Why In Manchester encoding, the bit rate is half of the baud rate?

Allan Ruin picture Allan Ruin · Sep 14, 2014 · Viewed 13k times · Source

I think baud rate is the rate of the symbols, and if each symbol contains n bit, then the bit rate should be n x baud rate

In Ethernet( Manchester encoding) ,if bit rate is half of the baud rate, then a symbol contains 1/2 bit ? As far as I know, bit rate should at least not less than symbol rate (baud rate).
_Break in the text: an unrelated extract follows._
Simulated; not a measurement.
{"material": "amorphous Ti₅₄Nb₂₈Ta₁₈ oxide", "family": "optical oxide films and glasses", "design": {"base": "Ti", "second": "Ta", "second_percent": 18, "third": "Nb", "third_percent": 28, "fourth": null, "fourth_percent": 0}, "nominal_atomic_percent": {"Nb": 8.67, "O": 69.04, "Ta": 5.57, "Ti": 16.72}, "method": "One cell of this glass, which learned potentials quenched from the melt and DFT then relaxed. One cell's values scatter about the glass's. Springs kept the hot anions from pairing. So fast a quench leaves more disorder than a real glass has, and the composition may really crystallise or unmix. VASP then calculated the cells in r²SCAN+rVV10 at one k-point, without spin. A cell counts as relaxed if no force is over 0.15 eV/Å. A learned potential proposes how the ions follow a strain or a field, and directions in which it slides are pinned. That can leave one cell's modulus a fifth too high. The moduli are Voigt's averages, an upper bound. Neighbours are counted within 1.32 times the cation's usual distance to its three nearest anions, and their means are over the cations. The mean bond length averages each kind of bond's median. The formation energy is from the elements' crystals and molecules, whose runs had their own cutoff and k-meshes, with no correction. The electrons' responses are plain r²SCAN's. The spectrum is of independent electrons on a finer mesh, with the empty bands raised by HSE06's shift. Tauc's line is fitted where α is 30,000 to 200,000 per cm, and no gap is given where it ends well below the cells' lowest transitions. The index is at 633 nm, from ε∞ in a finite field, with that spectrum's dispersion.", "check_against_measurements": {"summary": "Against measurements on dense films and bulk glasses of oxides and oxynitrides, this method's mean error, and its root-mean-square error in a change, were: density 1% low and 5% (45 cases); Young's modulus 18% low and 21% (29 cases); index 1% high and 3% (34 cases); dielectric constant κ 3% low and 37% (76 cases); Tauc gap 13% low and 23% (31 cases, and 1 with no value). Over amorphous materials of all sorts, they were 1% high and 2% for 50 bond lengths, and 1% high and 13% for 53 coordination numbers. No formation energy or thermal conductivity was compared.", "properties": {"density": {"bar": "met", "least_change_taken_as_resolved": "12%"}, "Young's modulus": {"bar": "missed, with an error in a change of 21% (23% among films), against a bar of 11% and 64% for predicting no change", "least_change_taken_as_resolved": "26%"}, "refractive index": {"bar": "missed, with an error in a change of 4.1% among films, against a bar of 3.5% and 19% for predicting no change", "least_change_taken_as_resolved": "7%"}, "dielectric constant κ": {"bar": "missed, with an error in a change of 37% (45% among films), against a bar of 15% and 90% for predicting no change", "least_change_taken_as_resolved": "57%"}, "Tauc gap": {"bar": "missed, with an error in a change of 23%, against a bar of 9% and 39% for predicting no change", "least_change_taken_as_resolved": "26%"}, "mean bond length": {"bar": "missed, with an error in a change of 2.7% among films, against a bar of 2% and 22% for predicting no change", "least_change_taken_as_resolved": "4%"}, "mean coordination number": {"bar": "missed, with an error in a change of 13% (15% among films), against a bar of 10% and 69% for predicting no change", "least_change_taken_as_resolved": "17%"}}}, "atoms_in_the_cell": {"Nb": 9, "O": 69, "Ta": 5, "Ti": 17}, "density_g_per_cm3": 4.958, "youngs_modulus_gpa": 115.836, "mean_coordination": 5.839, "mean_bond_length_angstrom": 1.965, "formation_energy_ev_per_atom": -3.12, "static_dielectric_constant": 28.966, "refractive_index": 2.329, "tauc_gap_ev": 4.182, "bulk_modulus_gpa": 93.926, "shear_modulus_gpa": 44.743, "electronic_dielectric_constant": 5.126, "hse06_gap_between_levels_at_gamma_ev": 4.189, "failures": [], "structure_from_the_learned_potential": {"cubic_cell_side_angstrom": 10.739, "positions_angstrom": {"Nb": [[8.678, 2.434, 3.006], [7.204, 10.53, 2.134], [8.268, 1.072, 5.939], [7.752, 0.459, 9.273], [1.793, 9.548, 2.355], [0.68, 4.332, 1.561], [4.917, 7.578, 1.713], [9.977, 1.828, 0.073], [8.905, 6.646, 9.131]], "O": [[7.738, 6.556, 1.751], [2.04, 1.601, 7.173], [3.512, 6.096, 9.574], [3.789, 8.611, 5.664], [7.706, 4.186, 3.044], [8.196, 5.276, 10.081], [8.644, 9.483, 5.703], [2.267, 3.406, 5.158], [6.504, 9.96, 8.364], [1.956, 4.361, 8.097], [5.664, 6.887, 0.084], [0.974, 2.469, 1.014], [10.485, 5.804, 8.691], [5.371, 7.613, 3.635], [9.358, 3.536, 1.212], [9.387, 7.909, 10.461], [4.674, 1.529, 1.051], [7.079, 7.298, 8.479], [1.319, 7.731, 9.94], [0.336, 8.56, 1.494], [8.13, 2.722, 4.98], [4.359, 3.034, 3.405], [5.015, 6.219, 7.192], [4.423, 8.681, 8.885], [6.254, 3.909, 0.776], [3.744, 0.765, 4.635], [3.403, 6.19, 4.929], [8.311, 2.204, 10.09], [8.78, 9.779, 8.163], [9.66, 7.691, 3.801], [3.334, 0.303, 9.792], [8.549, 0.502, 3.934], [2.081, 8.349, 3.715], [0.409, 8.587, 5.714], [9.133, 1.076, 1.738], [3.346, 8.473, 1.44], [8.658, 9.279, 2.396], [8.083, 1.585, 7.7], [1.274, 10.606, 0.443], [6.083, 8.682, 6.082], [4.312, 5.717, 2.28], [5.767, 1.424, 9.277], [6.109, 9.018, 1.626], [5.492, 4.293, 9.035], [3.374, 2.929, 10.351], [2.915, 0.441, 2.243], [4.228, 0.22, 6.981], [7.253, 4.324, 6.797], [10.241, 5.859, 1.898], [5.549, 5.05, 4.788], [0.807, 6.078, 5.268], [0.667, 9.743, 8.454], [7.113, 0.028, 0.297], [9.412, 5.166, 4.938], [2.064, 7.119, 7.413], [4.618, 2.974, 6.613], [0.167, 2.276, 9.227], [7.447, 6.672, 5.323], [10.629, 3.428, 6.359], [6.525, 0.473, 5.829], [1.876, 4.651, 2.965], [5.631, 10.479, 3.521], [1.326, 5.073, 0.064], [10.205, 0.595, 6.257], [9.219, 7.467, 7.201], [0.439, 10.385, 3.478], [6.768, 1.69, 2.575], [9.567, 0.009, 10.203], [10.419, 3.14, 3.533]], "Ta": [[5.061, 6.997, 9.039], [0.303, 9.248, 10.278], [1.723, 6.052, 8.989], [2.205, 7.574, 5.556], [7.477, 4.808, 4.974]], "Ti": [[0.581, 4.143, 4.879], [9.339, 7.394, 1.885], [2.824, 1.322, 0.43], [7.736, 4.769, 1.13], [4.664, 1.331, 2.898], [5.012, 10.221, 5.368], [9.645, 9.653, 4.008], [5.177, 2.895, 10.323], [5.298, 7.05, 5.276], [5.501, 4.387, 7.276], [7.537, 8.662, 7.178], [3.747, 4.756, 3.624], [4.69, 10.605, 8.659], [9.806, 6.883, 5.44], [0.961, 2.908, 7.741], [3.274, 2.013, 5.937], [10.321, 9.714, 7.016]]}}, "structure_relaxed_by_dft": {"cubic_cell_side_angstrom": 10.701, "positions_angstrom": {"Nb": [[8.612, 2.427, 3.012], [7.296, 10.566, 2.017], [8.224, 0.97, 5.979], [7.679, 0.842, 9.145], [2.004, 9.35, 2.288], [0.565, 4.446, 1.602], [5.272, 7.496, 1.793], [10.164, 1.73, 0.155], [9.094, 6.661, 9.16]], "O": [[7.512, 6.54, 1.941], [2.152, 1.57, 6.792], [3.133, 6.207, 9.721], [3.803, 8.503, 5.674], [7.754, 4.281, 3.129], [8.404, 5.388, 10.28], [8.656, 9.039, 5.563], [2.225, 3.693, 5.04], [6.611, 9.831, 8.722], [1.972, 4.305, 7.921], [5.696, 6.598, 0.109], [1.035, 2.525, 1.072], [10.236, 5.464, 8.272], [5.529, 7.702, 3.717], [9.327, 3.463, 1.279], [9.089, 8.074, 10.678], [4.442, 1.999, 1.135], [7.279, 7.199, 8.491], [0.342, 7.432, 9.506], [0.794, 8.455, 1.151], [8.178, 2.718, 5.009], [4.241, 2.909, 3.737], [4.964, 6.231, 7.205], [4.48, 8.435, 8.974], [6.328, 3.848, 0.609], [3.834, 0.611, 4.71], [3.475, 6.156, 4.876], [8.538, 2.294, 9.963], [8.639, 10.364, 7.656], [9.731, 7.674, 3.724], [3.446, 0.034, 10.141], [8.482, 0.502, 3.922], [2.148, 8.199, 3.667], [0.485, 8.602, 5.623], [9.193, 1.035, 1.731], [3.685, 8.402, 1.543], [8.801, 9.311, 2.357], [7.739, 1.915, 7.538], [0.95, 0.149, 0.337], [6.07, 8.549, 6.302], [4.657, 5.609, 2.411], [5.711, 1.535, 9.243], [6.448, 8.895, 1.433], [5.197, 4.48, 8.993], [3.204, 2.72, 9.924], [2.956, 0.405, 2.188], [4.253, 10.652, 7.293], [7.194, 4.311, 6.915], [10.1, 5.935, 1.855], [5.586, 4.996, 5.023], [0.791, 6.093, 5.149], [0.597, 9.761, 8.452], [6.974, 0.422, 0.334], [9.379, 5.201, 5.321], [2.012, 7.041, 7.385], [4.603, 2.884, 6.58], [0.33, 2.026, 9.169], [7.506, 6.646, 5.339], [10.586, 3.133, 6.421], [6.546, 0.271, 5.768], [2.085, 4.801, 2.595], [5.693, 10.58, 3.147], [0.979, 4.957, 10.585], [10.146, 0.352, 5.767], [9.383, 7.835, 7.406], [0.582, 10.236, 3.285], [6.889, 1.925, 2.534], [9.329, 10.635, 10.086], [10.469, 3.425, 3.51]], "Ta": [[4.849, 6.61, 9.153], [0.027, 9.289, 10.23], [1.434, 5.874, 8.839], [2.146, 7.424, 5.522], [7.53, 4.705, 5.06]], "Ti": [[0.409, 4.183, 5.045], [9.042, 7.442, 1.856], [2.7, 1.387, 0.397], [7.706, 4.734, 1.167], [4.556, 1.272, 2.868], [4.844, 10.085, 5.725], [9.747, 9.712, 4.033], [5.024, 2.934, 10.203], [5.341, 7.029, 5.333], [5.432, 4.387, 7.135], [7.505, 8.697, 7.371], [3.708, 4.746, 3.591], [4.743, 10.248, 8.969], [9.531, 7.1, 5.413], [1.106, 2.713, 7.69], [3.297, 2.249, 5.547], [10.321, 9.6, 6.935]]}}, "run_times": ["melt and quench on the learned potential PET-MAD-S 1.6 (with VASP's single points, to correct its pressure), 6 runs (97 to 100 atoms): 4,938 to 10,208 s each on 4 vCPUs (AMD EPYC, Intel Xeon).", "r²SCAN+rVV10 relaxation in VASP, 6 runs (97 to 100 atoms): 317 to 8,327 s each on 16 vCPUs (AMD EPYC, Intel Xeon).", "r²SCAN response to a field in VASP, 4 runs (97 to 100 atoms): 1,441 to 2,931 s each on 16 vCPUs (AMD EPYC, Intel Xeon).", "r²SCAN+rVV10 force constants in VASP, 4 runs (97 to 100 atoms): 830 to 1,183 s each on 16 vCPUs (AMD EPYC, Intel Xeon).", "r²SCAN+rVV10 elastic constants in VASP, 6 runs (97 to 100 atoms): 899 to 2,507 s each on 16 vCPUs (AMD EPYC, Intel Xeon).", "HSE06 levels in VASP, 4 runs (97 to 100 atoms): 262 to 595 s each on 16 vCPUs (AMD EPYC, Intel Xeon).", "r²SCAN optical spectrum in VASP, 4 runs (97 to 100 atoms): 506 to 1,056 s each on 16 vCPUs (AMD EPYC, Intel Xeon)."]}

About the relationship of baud rate and bit rate, my understanding have no problems, yet when it comes to the Manchester code, it's totally counterintuitive, could anyone explain about these?

Answer

user3417020 picture user3417020 · Oct 20, 2017

Bit rate is related to the speed of the transmission of the digital bit, while baudrate is related to the speed of change of symbols, which are significancies in analog signal. These can be either in amplitude, frequency or phase or more complex modulation methods. In manchester encoding, one bit is reprsented by two different levels of voltage. Therefore, lets say if you want to transfer 1Mbit digital data in one second, then you will need to make ~ 2 million changes in the level of the analogous signal. That is why, your bit rate will be 1Mbs, while your baud rate will be 2M bauds.

In NRZ encoding, one bit is represented by one symbol. Therfore rates will be equal.